▶ [Your task] Using the entries that follow, write out the line containing "At 0 K, MACE-MPA-0", the line containing "The starting structure", and every line between them, exactly and nothing else.

▶ [Recorded data]
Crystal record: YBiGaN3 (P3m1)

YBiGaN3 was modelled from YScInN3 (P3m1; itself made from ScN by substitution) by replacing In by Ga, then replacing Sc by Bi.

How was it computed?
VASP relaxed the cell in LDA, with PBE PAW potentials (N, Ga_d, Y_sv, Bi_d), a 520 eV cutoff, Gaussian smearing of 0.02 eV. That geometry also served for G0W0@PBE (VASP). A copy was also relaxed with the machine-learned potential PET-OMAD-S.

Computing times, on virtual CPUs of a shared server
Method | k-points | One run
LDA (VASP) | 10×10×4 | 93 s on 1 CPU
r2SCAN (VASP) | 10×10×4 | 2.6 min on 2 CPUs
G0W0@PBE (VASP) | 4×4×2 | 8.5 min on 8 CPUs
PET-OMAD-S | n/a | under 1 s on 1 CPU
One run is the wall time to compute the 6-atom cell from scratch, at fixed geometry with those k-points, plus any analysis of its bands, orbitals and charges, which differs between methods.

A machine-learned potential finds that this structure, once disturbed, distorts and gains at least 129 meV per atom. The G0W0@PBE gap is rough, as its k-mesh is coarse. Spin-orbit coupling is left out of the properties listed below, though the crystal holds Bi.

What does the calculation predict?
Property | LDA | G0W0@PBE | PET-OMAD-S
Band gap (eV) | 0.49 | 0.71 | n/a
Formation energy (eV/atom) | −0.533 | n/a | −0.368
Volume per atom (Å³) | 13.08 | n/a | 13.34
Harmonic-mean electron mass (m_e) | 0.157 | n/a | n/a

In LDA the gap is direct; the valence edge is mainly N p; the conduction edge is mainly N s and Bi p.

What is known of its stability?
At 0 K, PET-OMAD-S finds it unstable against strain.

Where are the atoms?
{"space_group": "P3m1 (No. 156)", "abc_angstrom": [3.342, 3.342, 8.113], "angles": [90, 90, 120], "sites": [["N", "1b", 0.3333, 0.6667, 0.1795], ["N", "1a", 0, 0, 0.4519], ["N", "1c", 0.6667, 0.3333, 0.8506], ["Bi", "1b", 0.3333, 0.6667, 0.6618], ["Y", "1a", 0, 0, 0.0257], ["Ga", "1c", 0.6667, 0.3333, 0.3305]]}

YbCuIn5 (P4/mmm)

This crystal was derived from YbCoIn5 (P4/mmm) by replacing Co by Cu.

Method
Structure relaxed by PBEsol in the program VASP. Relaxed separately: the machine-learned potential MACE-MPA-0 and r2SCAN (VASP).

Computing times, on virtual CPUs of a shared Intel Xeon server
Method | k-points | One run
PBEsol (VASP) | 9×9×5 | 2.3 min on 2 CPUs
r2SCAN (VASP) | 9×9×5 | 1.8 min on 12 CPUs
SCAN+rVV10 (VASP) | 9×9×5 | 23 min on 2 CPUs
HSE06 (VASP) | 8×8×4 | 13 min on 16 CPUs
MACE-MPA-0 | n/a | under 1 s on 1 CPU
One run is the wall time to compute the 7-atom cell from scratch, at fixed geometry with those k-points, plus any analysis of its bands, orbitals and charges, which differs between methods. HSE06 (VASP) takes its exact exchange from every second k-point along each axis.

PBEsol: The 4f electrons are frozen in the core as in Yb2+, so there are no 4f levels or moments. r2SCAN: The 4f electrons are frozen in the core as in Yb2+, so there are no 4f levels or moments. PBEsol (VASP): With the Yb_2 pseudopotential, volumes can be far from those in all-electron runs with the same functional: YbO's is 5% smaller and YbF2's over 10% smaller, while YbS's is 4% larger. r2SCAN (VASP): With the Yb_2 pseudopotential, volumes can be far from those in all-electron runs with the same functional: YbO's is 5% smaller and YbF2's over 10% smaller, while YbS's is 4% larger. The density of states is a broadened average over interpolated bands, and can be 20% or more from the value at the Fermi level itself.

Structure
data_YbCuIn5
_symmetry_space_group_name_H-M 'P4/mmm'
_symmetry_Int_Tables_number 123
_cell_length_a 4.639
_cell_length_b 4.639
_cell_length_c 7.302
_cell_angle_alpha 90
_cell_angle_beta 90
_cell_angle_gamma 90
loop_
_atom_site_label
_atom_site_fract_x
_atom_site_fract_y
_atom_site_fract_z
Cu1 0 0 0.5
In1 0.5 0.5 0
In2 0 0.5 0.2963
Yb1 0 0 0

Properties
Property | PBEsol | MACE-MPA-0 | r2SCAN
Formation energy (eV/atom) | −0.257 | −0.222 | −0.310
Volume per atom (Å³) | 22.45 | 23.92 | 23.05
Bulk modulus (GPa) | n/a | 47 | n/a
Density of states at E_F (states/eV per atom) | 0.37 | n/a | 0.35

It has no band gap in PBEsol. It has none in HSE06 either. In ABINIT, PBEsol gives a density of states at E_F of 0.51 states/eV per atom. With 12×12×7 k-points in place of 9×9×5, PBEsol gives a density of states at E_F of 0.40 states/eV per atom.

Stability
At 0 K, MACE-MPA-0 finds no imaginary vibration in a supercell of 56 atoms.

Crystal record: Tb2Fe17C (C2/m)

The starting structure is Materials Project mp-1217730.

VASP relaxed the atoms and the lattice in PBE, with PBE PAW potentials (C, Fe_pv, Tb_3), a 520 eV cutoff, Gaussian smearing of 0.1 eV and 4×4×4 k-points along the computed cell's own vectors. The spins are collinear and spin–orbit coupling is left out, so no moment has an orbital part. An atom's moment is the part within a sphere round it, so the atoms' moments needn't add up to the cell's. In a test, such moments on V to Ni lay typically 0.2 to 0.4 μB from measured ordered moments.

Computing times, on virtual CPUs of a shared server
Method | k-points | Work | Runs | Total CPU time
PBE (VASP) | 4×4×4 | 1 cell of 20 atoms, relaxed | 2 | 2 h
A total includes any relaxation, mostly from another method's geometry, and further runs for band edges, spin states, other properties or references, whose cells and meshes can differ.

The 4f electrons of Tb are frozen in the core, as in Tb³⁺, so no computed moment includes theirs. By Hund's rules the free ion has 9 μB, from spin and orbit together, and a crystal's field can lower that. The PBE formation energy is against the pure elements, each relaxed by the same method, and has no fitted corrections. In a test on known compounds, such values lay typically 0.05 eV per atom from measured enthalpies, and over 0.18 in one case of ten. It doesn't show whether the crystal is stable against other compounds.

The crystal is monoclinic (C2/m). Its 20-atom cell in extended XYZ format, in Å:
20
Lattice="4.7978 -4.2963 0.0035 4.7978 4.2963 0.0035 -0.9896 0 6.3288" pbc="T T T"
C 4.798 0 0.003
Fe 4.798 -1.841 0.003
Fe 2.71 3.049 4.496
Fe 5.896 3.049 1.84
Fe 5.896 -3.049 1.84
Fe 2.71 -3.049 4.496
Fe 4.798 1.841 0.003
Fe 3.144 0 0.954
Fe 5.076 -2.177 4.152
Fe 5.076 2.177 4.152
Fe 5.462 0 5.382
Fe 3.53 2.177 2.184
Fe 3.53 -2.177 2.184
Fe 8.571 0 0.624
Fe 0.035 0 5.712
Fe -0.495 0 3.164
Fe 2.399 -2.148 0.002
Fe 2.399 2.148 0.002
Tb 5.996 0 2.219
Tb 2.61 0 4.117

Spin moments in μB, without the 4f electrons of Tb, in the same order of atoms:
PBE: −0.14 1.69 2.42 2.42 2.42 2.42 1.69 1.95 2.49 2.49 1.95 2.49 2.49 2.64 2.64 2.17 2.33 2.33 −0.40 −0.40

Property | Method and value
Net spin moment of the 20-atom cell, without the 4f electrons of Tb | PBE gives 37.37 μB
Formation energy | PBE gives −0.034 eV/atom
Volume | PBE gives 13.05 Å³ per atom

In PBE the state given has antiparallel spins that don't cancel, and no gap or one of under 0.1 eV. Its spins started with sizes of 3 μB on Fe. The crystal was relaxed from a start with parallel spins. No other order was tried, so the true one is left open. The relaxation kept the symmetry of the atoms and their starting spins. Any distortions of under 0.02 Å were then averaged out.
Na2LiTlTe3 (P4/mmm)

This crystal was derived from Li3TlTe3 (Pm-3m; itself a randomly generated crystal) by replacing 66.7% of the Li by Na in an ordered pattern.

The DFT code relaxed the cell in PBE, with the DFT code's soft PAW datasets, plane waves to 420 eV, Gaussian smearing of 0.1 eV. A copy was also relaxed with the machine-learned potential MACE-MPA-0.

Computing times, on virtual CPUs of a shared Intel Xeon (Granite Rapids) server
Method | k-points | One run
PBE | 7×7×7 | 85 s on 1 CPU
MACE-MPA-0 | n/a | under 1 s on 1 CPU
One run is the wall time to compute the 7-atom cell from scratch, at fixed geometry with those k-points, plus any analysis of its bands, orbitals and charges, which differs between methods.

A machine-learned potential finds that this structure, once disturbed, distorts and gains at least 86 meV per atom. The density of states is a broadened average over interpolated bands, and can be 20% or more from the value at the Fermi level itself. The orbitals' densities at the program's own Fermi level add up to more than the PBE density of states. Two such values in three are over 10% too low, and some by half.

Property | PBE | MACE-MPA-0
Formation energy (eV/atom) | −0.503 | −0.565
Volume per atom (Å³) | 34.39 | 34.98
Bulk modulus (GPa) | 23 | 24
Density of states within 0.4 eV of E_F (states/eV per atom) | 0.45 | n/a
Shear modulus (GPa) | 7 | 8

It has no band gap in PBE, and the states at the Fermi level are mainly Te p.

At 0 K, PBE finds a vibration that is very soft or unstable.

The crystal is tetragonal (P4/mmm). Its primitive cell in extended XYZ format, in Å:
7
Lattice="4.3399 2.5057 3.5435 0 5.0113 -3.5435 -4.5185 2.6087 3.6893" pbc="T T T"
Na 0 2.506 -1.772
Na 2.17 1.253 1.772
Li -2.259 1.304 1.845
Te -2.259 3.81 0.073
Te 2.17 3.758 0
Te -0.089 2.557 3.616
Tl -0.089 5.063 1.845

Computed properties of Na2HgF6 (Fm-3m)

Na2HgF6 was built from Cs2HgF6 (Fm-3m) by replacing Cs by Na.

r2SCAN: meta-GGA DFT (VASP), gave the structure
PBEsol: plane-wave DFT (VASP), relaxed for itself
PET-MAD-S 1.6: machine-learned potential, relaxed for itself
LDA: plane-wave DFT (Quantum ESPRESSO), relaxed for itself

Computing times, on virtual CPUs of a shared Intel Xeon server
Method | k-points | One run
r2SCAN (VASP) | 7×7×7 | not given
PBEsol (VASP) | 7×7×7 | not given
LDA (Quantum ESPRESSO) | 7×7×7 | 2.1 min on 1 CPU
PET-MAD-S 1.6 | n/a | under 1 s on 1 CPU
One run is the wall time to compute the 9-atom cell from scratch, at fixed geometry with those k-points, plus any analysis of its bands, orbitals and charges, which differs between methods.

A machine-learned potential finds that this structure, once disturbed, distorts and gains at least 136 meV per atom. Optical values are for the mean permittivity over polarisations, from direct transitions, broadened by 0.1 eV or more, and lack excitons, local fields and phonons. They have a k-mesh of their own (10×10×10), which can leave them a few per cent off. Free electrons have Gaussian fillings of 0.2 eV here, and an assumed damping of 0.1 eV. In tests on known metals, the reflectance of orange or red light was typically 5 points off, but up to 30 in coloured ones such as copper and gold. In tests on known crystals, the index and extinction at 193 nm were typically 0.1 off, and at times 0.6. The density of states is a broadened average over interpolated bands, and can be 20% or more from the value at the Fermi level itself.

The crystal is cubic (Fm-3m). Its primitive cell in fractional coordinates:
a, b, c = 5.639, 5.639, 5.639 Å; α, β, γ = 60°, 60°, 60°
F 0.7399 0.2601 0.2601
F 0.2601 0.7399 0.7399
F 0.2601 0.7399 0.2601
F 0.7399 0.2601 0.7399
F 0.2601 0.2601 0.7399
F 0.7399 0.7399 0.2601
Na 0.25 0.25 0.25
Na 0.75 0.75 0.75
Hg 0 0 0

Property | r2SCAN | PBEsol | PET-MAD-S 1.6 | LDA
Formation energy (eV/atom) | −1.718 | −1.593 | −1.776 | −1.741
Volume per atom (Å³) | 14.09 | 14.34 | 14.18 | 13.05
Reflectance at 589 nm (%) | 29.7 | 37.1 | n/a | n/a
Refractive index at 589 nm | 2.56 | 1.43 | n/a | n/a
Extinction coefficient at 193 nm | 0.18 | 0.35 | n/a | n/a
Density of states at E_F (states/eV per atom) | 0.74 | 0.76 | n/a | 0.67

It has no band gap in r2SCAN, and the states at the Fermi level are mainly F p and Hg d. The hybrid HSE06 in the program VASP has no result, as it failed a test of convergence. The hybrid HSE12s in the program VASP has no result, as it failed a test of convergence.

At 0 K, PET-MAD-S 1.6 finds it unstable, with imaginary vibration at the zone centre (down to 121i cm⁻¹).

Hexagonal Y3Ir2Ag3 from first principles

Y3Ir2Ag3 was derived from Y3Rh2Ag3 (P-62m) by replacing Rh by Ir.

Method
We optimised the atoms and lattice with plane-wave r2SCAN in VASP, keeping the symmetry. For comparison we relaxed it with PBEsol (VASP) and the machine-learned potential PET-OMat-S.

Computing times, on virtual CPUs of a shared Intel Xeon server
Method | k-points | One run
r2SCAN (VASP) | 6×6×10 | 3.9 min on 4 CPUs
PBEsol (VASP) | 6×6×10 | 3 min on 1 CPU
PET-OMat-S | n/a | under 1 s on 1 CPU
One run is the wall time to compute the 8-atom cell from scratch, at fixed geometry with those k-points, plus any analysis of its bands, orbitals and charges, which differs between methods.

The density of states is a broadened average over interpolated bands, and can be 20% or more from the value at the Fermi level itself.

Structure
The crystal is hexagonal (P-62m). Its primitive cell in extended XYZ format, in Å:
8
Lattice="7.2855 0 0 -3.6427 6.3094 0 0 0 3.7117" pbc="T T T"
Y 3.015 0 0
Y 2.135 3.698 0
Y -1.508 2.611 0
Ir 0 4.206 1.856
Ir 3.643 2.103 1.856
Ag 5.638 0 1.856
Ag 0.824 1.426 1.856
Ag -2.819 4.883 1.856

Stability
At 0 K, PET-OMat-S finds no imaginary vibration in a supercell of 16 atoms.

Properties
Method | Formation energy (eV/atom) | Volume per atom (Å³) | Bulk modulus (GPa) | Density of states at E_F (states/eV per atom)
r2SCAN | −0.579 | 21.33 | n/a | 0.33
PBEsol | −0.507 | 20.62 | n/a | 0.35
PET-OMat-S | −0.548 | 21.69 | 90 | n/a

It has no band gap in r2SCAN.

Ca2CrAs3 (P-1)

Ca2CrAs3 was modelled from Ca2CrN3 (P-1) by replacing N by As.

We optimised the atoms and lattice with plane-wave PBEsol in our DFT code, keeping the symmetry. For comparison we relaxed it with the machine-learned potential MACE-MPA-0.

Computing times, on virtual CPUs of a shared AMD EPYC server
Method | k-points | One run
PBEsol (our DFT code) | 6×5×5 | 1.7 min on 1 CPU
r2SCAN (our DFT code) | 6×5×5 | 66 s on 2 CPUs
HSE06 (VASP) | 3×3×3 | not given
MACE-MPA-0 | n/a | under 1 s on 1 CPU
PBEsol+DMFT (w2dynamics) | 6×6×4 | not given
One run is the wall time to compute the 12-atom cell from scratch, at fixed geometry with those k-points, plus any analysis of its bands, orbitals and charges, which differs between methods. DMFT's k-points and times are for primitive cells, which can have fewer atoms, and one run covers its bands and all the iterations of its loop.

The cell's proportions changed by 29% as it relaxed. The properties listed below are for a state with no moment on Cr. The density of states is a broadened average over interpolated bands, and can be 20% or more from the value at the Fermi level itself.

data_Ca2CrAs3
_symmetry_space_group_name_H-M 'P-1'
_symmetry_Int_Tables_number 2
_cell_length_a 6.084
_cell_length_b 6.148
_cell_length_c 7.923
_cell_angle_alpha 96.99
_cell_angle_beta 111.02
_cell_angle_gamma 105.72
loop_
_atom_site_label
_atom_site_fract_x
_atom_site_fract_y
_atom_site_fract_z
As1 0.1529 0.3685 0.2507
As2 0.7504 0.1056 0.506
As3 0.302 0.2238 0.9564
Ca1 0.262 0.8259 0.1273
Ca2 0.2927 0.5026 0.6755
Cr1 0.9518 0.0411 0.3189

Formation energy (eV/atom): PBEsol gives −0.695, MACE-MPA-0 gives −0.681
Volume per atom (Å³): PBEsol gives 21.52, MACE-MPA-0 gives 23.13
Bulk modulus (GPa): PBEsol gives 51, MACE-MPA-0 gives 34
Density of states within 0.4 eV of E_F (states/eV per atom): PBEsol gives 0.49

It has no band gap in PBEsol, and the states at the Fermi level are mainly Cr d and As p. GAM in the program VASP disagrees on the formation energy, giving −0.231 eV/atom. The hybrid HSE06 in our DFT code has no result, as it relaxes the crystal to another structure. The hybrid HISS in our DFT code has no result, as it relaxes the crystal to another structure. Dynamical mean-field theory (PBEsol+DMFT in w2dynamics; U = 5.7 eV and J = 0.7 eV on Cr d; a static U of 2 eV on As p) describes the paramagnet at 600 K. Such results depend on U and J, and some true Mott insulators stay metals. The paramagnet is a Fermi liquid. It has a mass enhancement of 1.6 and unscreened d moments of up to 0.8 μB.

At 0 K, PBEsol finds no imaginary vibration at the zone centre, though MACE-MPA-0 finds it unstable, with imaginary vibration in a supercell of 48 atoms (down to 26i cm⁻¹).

▶ [Task response]
At 0 K, MACE-MPA-0 finds no imaginary vibration in a supercell of 56 atoms.

Crystal record: Tb2Fe17C (C2/m)

The starting structure is Materials Project mp-1217730.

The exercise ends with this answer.